An Energy Audit is conducted by a qualified energy professional who is able to analyse energy usage at your business. An Energy Audit can be conducted at Level 1, 2 or 3 (AS3598).
For example, a Level 2 audit comprises of:
- An analysis of the historical energy consumption – using a minimum of 24 months of data.
- A tariff analysis to ensure that the business is on the tariff which matches their energy usage.
- An on-site inspection of the business to obtain a checklist of equipment and appliances.
- A staff survey to ascertain the usage pattern of the equipment and appliances, and obtain an understanding of the work processes.
- An audit report with recommendations on actions which can be taken to reduce energy use, and/or change their tariff.

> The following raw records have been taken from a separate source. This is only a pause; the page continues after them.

Simulation summary

Q: What does r2SCAN+rVV10 shifted to the HSE06 gap give for silver aluminum selenide in No. 84?
A: The refractive index in the long-wavelength limit is 2.23, the electronic dielectric constant is 4.95, the n at 589 nm is 2.33, the Δn (long-wavelength limit) is 0.051, the birefringence at 589 nm is 0.065 and the Abbe number is 17.
When AgAlSe2 (chalcopyrite, I-42d) is measured, the refractive index is 2.47.

Q: What does r2SCAN+rVV10 shifted to the HSE06 gap give for C<sub>10</sub>H<sub>14</sub>O in No. 36?
A: The refractive index in the long-wavelength limit is 1.66, the electronic dielectric constant is 2.74, the n at 589 nm is 1.67, the Δn (long-wavelength limit) is 0.027, the birefringence at 589 nm is 0.029 and the Abbe number is 65.

Task: estimate the r2SCAN+U shifted to the HSE06 gap result for CeCs<sub>3</sub>F<sub>6</sub> in No. 225.
Answer: refractive index in the long-wavelength limit 1.46, electronic dielectric constant 2.13, n at 589 nm 1.47, Abbe number 71, threshold energy for direct absorption of 1 per micrometer 5.06 eV and calculated offset of the absorption onset above the band gap 2.07 eV

Task: estimate the r2SCAN shifted to the HSE06 gap + spin-orbit coupling result for BiNaRb<sub>2</sub>Cl<sub>6</sub> in No. 14.
Answer: refractive index in the long-wavelength limit 1.81, electronic dielectric constant 3.29, n at 589 nm 1.88, Δn (long-wavelength limit) 0.006, birefringence at 589 nm 0.007 and Abbe number 17

Task: estimate the r2SCAN shifted to the HSE06 gap + spin-orbit coupling result for ytterbium(II) borohydride in No. 70.
Answer: refractive index in the long-wavelength limit 1.85, electronic dielectric constant 3.43, n at 589 nm 2.03, Δn (long-wavelength limit) 0.078, birefringence at 589 nm 0.146 and threshold energy for direct absorption of 1 per micrometer 2.30 eV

For a medium-sized business, such as Goodwill Engineering, with a number of heavy duty equipment and mixed activities, a Level 2 audit is the most appropriate. For small businesses, a Level 1 walkthrough audit may be sufficient.

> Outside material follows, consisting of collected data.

First-principles data

silica (SiO2) in P6422 by r²SCAN+D3(BJ) => calculated Eg^dir 6.305 eV [expt.: SiO2 (P42/mnm): optical gap 8.75 eV (single crystal, 290 K, optical absorption threshold)]
hexagonal diamond silicon, -1% uniaxial strain along [1-100] by DFT (PBEsol) (remark: without LO-TO splitting) => maximum zone-center phonon frequency (no LO-TO splitting) 508 cm-1 [expt.: unstrained Si (4-layer polytype, P63/mmc): highest zone-centre phonon 516 cm⁻¹ (powder, Raman at room temperature)]
Mo3ReS6Se2 in P3m1 by PBE+D3(BJ) => a-axis length 3.162 Å, unit-cell parameter c 24.50 Å, ρ 6.453 g/cm³, mean NN distance 2.419 Å
KLaHf2O6 in Amm2 by DFT (PBEsol) => a-axis length 8.221 Å, lattice parameter b 5.746 Å, unit-cell parameter c 5.772 Å, ρ 7.686 g/cm³, mean NN distance 2.177 Å, shortest O nearest-neighbour distance 2.032 Å
ordered Ca0.5Sr0.5TiO3 in P4mm, -1.5% biaxial strain in the (001) plane by DFT (PBE) => calculated bandgap 1.8 eV
hexagonal BaVSe3 in P63/mmc, +3% biaxial strain in the (0001) plane by DFT (PBE) => a-axis length 7.226 Å, unit-cell parameter c 5.913 Å, ρ 5.281 g/cm³, mean NN distance 2.745 Å, shortest Ba nearest-neighbour distance 3.613 Å, maximum first-shell Ba–neighbour separation r_max 3.639 Å [expt.: unstrained BaVSe3 (P63/mmc): a = 6.999, c = 5.862 Å (diffraction)]
Li3La in Pm-3m by PET-OMat-S (machine-learned potential) => energy difference ΔE with respect to the Fm-3m phase 76.97 meV per atom
CaFeOS in Cmc21, -0.5% biaxial strain in the (001) plane by DFT (PBE) => a-axis length 3.727 Å, lattice parameter b 6.483 Å, unit-cell parameter c 11.15 Å, ρ 3.550 g/cm³, mean NN distance 2.078 Å, shortest O nearest-neighbour distance 1.881 Å
ordered Sn0.4Ge0.6Te in C2/m by DFT (r2SCAN) (remark: doubtful: it includes the strain energy of another functional's geometry) => E_form -0.1 eV per atom
PbGe11 in P3m1 by GFN1-xTB (tight binding) => wavenumber of the lowest-lying optical phonon at the Brillouin zone centre (negative if imaginary) 23.95 cm-1
Na3V6N11 in P4bm, -2% uniaxial strain along [100] by DFT (r2SCAN) => effective mass of electrons 1.73 m₀
InGaAlP3 in Pmm2 by SCAN => effective mass of electrons 0.28 m₀
HfSi3O8 in P2, -0.75% biaxial strain in the (001) plane by DFT (PBE) => effective mass of electrons 0.90 m₀
ordered Zr0.5Ti0.5SnS4 in P2/m, on the lattice of ZrTiSn2Se8 by vdW-DF-cx => density of states N(E) averaged over approximately EF ± 0.4 eV 0.237 states/eV per atom
vacancy-ordered double perovskite cesium hafnium iodide by DFT (r2SCAN) => V/N 46 A^3/atom [expt.: volume 43.46 Å³/atom (diffraction)]
VC in P-6m2, -1% biaxial strain in the (0001) plane by DFT (PBE) => net magnetization 0.3 μ_B/atom
ω-titanium by GFN1-xTB (tight binding) => wavenumber of the lowest-lying optical phonon at the Brillouin zone centre (negative if imaginary) -35.09 cm-1
ordered Sn0.5Si0.5O2 in P21 by DFT (r2SCAN) => effective mass of electrons 0.58 m₀
cubic perovskite barium stannate, -1% uniaxial strain along [001] by PET-OMat-S (machine-learned potential) => strain energy Es 1.004 meV per atom, axial stress under uniaxial loading (tensile positive) -2.211 GPa
Ga3AgSn in R3m by PET-OMat-S (machine-learned potential) (remark: doubtful: it relaxed to a cell whose proportions differ from the given one's by over 8%) => V/N 21 A^3/atom
In5GaN6 in Pm by DFT (PBE) => avg. NN distance at the N site (4 neighbors) 2.149 Å
HfNbCN in R3m by PET-MAD-S 1.6 (machine-learned potential) => V/N 12 A^3/atom
CdZn2S3 in P3m1 by HSE06@PBE => calculated Eg^dir 2.449 eV
tetragonal lead titanate, -0.75% uniaxial strain along [001] by PBE0 => calculated Eg^dir 4.627 eV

Why do businesses need an Energy Audit?
No two businesses are the same. The energy issues at one engineering firm would be different to the next. An energy audit is the FIRST STEP toward carbon reduction, through better energy efficiency. It serves to identify the major areas of energy use at your business, so that actions can be targeted. This way, your business gets the most "bang for buck" for any investment made to improve energy efficiency,
An energy consultant will give you independent advice, whereas a lighting consultant will try and sell you energy efficient lighting, and a compressor company will tell you to upgrade your equipment. An independent energy audit will give you a full picture of your business' energy use, allowing you to make the most cost-effective decisions.
How to take actions after an Energy Audit?
An important component of an Audit report is the list of actions you can take to reduce energy use. The list should comprise of behavioural and practice changes, as well as technology changes.
Read the report thoroughly, and discuss with your management and staff about prioritizing actions. Set yourselves short-term and long-term targets, and start tracking your energy use.
Make sure everyone is on board your Energy Efficiency/Carbon Reduction program. You need to communicate with your staff and explain what you are trying to achieve. Raise their awareness and tell them what they can do to help – this can be incorporated into staff induction and training.
You can also engage the Energy Consultant to help you take actions. They can assist with action prioritization and staff training, as well as sourcing reputable suppliers of goods and services.
How to choose a good Energy Consultant?
A good Energy Consultant is "worth their weight in gold", but they're hard to find. They should have tertiary and professional training, and have an in-depth knowledge of energy issues, tariff structures and energy efficient technologies. They should be able to provide an Audit report that is easily understood, complete with a comprehensive list of recommendations. Ideally, the list should be sorted following a cost-benefit analysis.
Choose an independent consultant, that is, one who is not part of a company trying to sell you their products. The best way to find a reputable Energy Consultant is through referral from a business associate, or through your industry association. If they did not come recommended, you can ask to see one of their past Energy Audit reports to check their quality of work, or ask for a reference from a recent client.